§ **YOUR ASSIGNMENT**
Each line from the one containing "[hybrid DFT (HSE06)] SrPtSb" onward, through the end of the entries, is to be transcribed exactly; nothing else is to be included.

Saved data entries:
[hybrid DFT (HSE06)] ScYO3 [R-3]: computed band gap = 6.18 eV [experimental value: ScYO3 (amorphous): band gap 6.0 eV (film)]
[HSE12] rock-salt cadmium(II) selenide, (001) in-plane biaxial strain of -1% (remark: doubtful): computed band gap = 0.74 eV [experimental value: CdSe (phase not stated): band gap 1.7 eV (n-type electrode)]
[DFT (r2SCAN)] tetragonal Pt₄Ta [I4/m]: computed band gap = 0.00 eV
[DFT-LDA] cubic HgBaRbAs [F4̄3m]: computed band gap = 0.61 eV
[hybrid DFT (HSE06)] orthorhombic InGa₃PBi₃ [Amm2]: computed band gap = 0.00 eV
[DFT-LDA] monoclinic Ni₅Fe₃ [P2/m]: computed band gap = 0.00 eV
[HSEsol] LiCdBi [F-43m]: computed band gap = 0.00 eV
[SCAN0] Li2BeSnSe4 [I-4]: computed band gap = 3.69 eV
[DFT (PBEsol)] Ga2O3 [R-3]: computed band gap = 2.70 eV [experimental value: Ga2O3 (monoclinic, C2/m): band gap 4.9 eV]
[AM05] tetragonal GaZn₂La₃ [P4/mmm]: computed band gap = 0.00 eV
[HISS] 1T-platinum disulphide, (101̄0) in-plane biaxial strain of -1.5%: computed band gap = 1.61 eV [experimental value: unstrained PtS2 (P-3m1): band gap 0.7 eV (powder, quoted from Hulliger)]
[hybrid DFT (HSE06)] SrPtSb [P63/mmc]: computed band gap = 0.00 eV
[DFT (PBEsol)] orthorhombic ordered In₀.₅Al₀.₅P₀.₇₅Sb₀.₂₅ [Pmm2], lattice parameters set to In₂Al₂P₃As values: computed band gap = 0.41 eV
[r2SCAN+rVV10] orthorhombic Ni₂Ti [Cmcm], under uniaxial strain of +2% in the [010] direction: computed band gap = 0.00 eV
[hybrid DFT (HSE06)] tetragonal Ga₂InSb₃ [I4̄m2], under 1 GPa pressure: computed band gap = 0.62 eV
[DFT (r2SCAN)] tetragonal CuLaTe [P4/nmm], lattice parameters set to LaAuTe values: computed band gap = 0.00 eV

§ **RESULT OF THIS TASK**
[hybrid DFT (HSE06)] SrPtSb [P63/mmc]: computed band gap = 0.00 eV
[DFT (PBEsol)] orthorhombic ordered In₀.₅Al₀.₅P₀.₇₅Sb₀.₂₅ [Pmm2], lattice parameters set to In₂Al₂P₃As values: computed band gap = 0.41 eV
[r2SCAN+rVV10] orthorhombic Ni₂Ti [Cmcm], under uniaxial strain of +2% in the [010] direction: computed band gap = 0.00 eV
[hybrid DFT (HSE06)] tetragonal Ga₂InSb₃ [I4̄m2], under 1 GPa pressure: computed band gap = 0.62 eV
[DFT (r2SCAN)] tetragonal CuLaTe [P4/nmm], lattice parameters set to LaAuTe values: computed band gap = 0.00 eV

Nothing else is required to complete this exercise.